Aim of the task ▸
Your job is to return every line of the listing holding the string "Cmmm".

Entries provided ▸
________________

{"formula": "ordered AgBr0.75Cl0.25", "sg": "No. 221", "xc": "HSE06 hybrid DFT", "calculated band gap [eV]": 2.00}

________________

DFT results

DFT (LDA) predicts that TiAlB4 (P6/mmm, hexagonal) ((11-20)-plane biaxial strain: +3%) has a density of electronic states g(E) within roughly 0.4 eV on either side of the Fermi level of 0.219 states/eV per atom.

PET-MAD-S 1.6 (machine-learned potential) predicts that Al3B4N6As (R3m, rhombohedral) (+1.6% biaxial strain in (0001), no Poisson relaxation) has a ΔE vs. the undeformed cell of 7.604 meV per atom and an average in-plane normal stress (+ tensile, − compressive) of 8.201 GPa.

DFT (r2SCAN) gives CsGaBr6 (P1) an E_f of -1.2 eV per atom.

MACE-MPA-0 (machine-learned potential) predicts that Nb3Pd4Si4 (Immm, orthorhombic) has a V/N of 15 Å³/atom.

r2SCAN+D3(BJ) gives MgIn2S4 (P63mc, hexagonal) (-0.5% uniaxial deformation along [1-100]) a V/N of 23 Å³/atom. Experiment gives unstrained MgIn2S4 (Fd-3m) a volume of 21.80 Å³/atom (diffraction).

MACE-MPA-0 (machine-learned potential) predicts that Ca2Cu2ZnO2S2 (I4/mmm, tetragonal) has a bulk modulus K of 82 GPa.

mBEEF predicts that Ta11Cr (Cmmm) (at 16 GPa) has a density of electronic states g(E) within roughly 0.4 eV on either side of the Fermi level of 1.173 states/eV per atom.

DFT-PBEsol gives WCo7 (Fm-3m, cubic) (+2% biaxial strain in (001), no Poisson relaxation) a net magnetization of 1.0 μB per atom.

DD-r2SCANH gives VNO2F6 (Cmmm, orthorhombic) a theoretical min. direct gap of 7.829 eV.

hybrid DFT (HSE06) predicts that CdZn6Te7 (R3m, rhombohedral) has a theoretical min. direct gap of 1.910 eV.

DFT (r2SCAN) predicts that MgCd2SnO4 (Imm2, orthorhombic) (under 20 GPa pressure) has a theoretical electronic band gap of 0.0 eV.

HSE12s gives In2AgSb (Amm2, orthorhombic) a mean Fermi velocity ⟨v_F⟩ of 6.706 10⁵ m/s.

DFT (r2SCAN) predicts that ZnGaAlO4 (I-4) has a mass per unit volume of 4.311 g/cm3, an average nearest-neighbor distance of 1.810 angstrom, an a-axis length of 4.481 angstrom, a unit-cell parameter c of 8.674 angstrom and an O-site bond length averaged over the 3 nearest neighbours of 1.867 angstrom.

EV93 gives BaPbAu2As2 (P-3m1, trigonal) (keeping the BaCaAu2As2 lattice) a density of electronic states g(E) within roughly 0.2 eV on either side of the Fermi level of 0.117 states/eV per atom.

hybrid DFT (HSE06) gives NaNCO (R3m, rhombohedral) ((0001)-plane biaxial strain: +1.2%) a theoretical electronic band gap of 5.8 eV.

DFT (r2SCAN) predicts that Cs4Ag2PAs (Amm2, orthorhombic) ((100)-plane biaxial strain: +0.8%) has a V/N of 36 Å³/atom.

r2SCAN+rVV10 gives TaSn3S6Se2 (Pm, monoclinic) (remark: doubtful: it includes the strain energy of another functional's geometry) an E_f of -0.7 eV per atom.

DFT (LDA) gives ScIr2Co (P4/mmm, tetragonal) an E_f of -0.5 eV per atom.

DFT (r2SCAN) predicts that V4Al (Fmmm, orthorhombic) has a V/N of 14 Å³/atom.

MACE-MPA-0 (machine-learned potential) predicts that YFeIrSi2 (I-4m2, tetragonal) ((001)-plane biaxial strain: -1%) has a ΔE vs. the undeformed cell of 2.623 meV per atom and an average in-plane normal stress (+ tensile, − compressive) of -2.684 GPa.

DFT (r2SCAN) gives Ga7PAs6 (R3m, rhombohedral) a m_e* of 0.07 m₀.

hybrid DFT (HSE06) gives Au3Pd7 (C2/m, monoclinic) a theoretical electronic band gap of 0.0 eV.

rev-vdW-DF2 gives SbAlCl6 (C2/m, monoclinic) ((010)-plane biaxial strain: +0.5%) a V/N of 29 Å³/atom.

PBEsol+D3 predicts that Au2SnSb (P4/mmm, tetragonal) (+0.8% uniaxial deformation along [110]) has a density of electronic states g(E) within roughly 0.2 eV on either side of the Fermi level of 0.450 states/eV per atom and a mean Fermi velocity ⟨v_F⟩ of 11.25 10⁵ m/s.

________________

Task solution ▸
mBEEF predicts that Ta11Cr (Cmmm) (at 16 GPa) has a density of electronic states g(E) within roughly 0.4 eV on either side of the Fermi level of 1.173 states/eV per atom.
DD-r2SCANH gives VNO2F6 (Cmmm, orthorhombic) a theoretical min. direct gap of 7.829 eV.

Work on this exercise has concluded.